Note, however, that all model objects must be of the same class, so it is not possible to generate a table from a jags object and a stanfit object.

mcmcReg(list(fit.jags, fit.stan), format = 'html', doctype = F)

When including multiple models, supplying scalars or vectors to arguments will result in them being applied to each model equally. Treating models differentially is possible by supplying a list of scalars or vectors instead.

mcmcReg(list(fit.rstanarm, fit.rstanarm),
        pars = list(c('female', 'extraversion'), 'neuroticism'),
        format = 'html', doctype = F)
Statistical models
  Model 1 Model 2
female 0.24*  
  [0.01; 0.45]  
extraversion 0.52*  
  [0.31; 0.73]  
neuroticism   0.07
    [-0.15; 0.28]
* Null hypothesis value outside 95% credible interval.

texreg arguments

Although custom.coef.map is not an argument to mcmcReg, it works because mcmcReg supports all standard texreg arguments (a few have been overridden, but they are explicit arguments to mcmcReg).

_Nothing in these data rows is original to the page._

YInTe2 in R-3m by HSEsol => theoretical direct band gap 1.18 eV, density 5.83 g/cm3, energy above the convex hull of competing phases 23 meV atom⁻¹
Nb3TeI3Cl4 in P3m1 by DFT (r2SCAN) => ion-clamped dielectric constant (r²SCAN) 7.14
KAg2PS4 in I-42m by r2SCAN+rVV10 => magnetization M 0.0 μ_B/atom
InGeTe3 in R-3, (0001)-oriented surface by r2SCAN+rVV10 => semilocal ionization energy 5.25 eV, depth of the conduction band minimum below the vacuum level in semilocal DFT 4.61 eV
La3YO6 in R-3, phosphorus in an interstitial position (P_i) by the study of a defect (r2SCAN, against HSE06's band edges) => defect formation energy at mid-gap under the most favorable growth conditions 1.98 eV, formation energy of the interstitial with the Fermi level at midgap, referenced to the pure element 1.37 eV
Ti3InB in Pm-3m, (111) surface by DFT (r2SCAN) => surface energy 2.4 J/m2
Li6Pt2Cu in P6/mmm by DFT (r2SCAN) => density 6.83 g/cm3, energy above the convex hull of competing phases 2 meV atom⁻¹, cohesive energy 3.13 eV per atom, Fermi-level density of states 0.27 per eV per atom
AgAlP2S6 in C2 by r2SCAN+D4 => compression modulus 35 GPa
Hf2MoO6 in P-1 by r2SCAN+rVV10 => compression modulus 247 GPa
Ni3IrGe4 in Pm by DFT (r2SCAN) => atomic volume 14 Å^3/atom
BaHgO2 in R-3m by HSE06+D3 => atomic volume 23 Å^3/atom [observed: BaHgO2 (P6322): volume 20.59 Å³/atom (diffraction)]
Fe3Pb2 in R-3m, (10-11)-oriented surface by DFT (r2SCAN) => surface energy 0.7 J/m2
SrZnBi2 in I4/mmm by r2SCAN+rVV10 => theoretical energy band gap 0.0 eV
LaRh2Sb2 in P4/nmm, neutral vacant antimony site (Va_Sb), Sb-rich by DFT (r2SCAN) => defect formation enthalpy ΔHf 1.8 eV
CdIn2GeN4 in I-42m by r2SCAN+rVV10 => theoretical direct band gap 0.44 eV
inverse spinel magnesium gallate in P4122 by hybrid DFT (HSE06) => theoretical energy band gap 4.8 eV
Cd5OS4 in I-4m2, arsenic-for-sulfur substitution (As_S) by r2SCAN, against HSE06's band edges => defect PL peak position 0.83 eV, defect capture barrier Eb (classical) 0.54 eV
ordered DySe0.5S0.5 in R3m, (01-18)-oriented surface by DFT (r2SCAN) => surface energy 1.0 J/m2
Zn2In2S5 in R3m by r2SCAN+rVV10 => theoretical energy band gap 0.4 eV [observed: band gap 2.62 eV (IIIa, 300 K, direct, E perpendicular to c, reflection)]
beta-bismuth ferrite by DFT (r2SCAN) => largest atomic magnetic moment 3.82 μB, Js 0.00 T, FM stabilisation energy against the most favourable competing order -263 meV per magnetic atom [observed: BiFeO3 (rhombohedral perovskite): saturation magnetisation 0.00616 T (weak ferromagnetism of antiferromagnet, polycrystalline film on glass); BiFeO3 (rhombohedrally distorted perovskite, R3c): ordered moment 4.11 μB (single crystal, for Fe)]
RbCu2Sb2 in C2/m by DFT (r2SCAN) => compression modulus 31 GPa
Ga2V4O9 in P-3c1 by r2SCAN+rVV10 => compression modulus 232 GPa
NaYMg30O32 in P4/mmm by DFT (r2SCAN) => magnetization M 0.0 μ_B/atom
Sc5Te2 in Cmcm, (001) surface by DFT (r2SCAN) => E_vac − EF 3.3 eV
La3Te2S in P-3m1 by r2SCAN+rVV10 => density 6.34 g/cm3, energy above the convex hull of competing phases 22 meV atom⁻¹, cohesive energy 5.49 eV per atom, Fermi-level density of states 0.66 per eV per atom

This introduces a high level of control over the output of mcmcReg, as e.g. models can be renamed.

mcmcReg(fit.rstanarm, custom.model.names = 'Binary Outcome', 
        format = 'html', doctype = F)
Statistical models
  Binary Outcome
(Intercept) -0.46*
  [-0.62; -0.29]
female 0.24*
  [ 0.01; 0.45]
neuroticism 0.07
  [-0.15; 0.28]
extraversion 0.52*
  [ 0.31; 0.73]
* 0 outside 95% credible interval.

Predicted probabilities

mcmcAveProb

To evaluate the relationship between covariates and a binary outcome, this function calculates the predicted probability (\(Pr(y = 1)\)) at pre-defined values of one covariate of interest (\(x\)), while all other covariates are held at a “typical” value. This follows suggestions outlined in King, Tomz, and Wittenberg (2000) and elsewhere, which are commonly adopted by users of GLMs. The mcmcAveProb function by default calculates the median value of all covariates other than \(x\) as “typical” values.

Before moving on, we show how create a matrix of posterior draws of coefficients to pass onto these functions. Eventually, each function will contain code similar to the first section of mcmcTab to do this as part of the function.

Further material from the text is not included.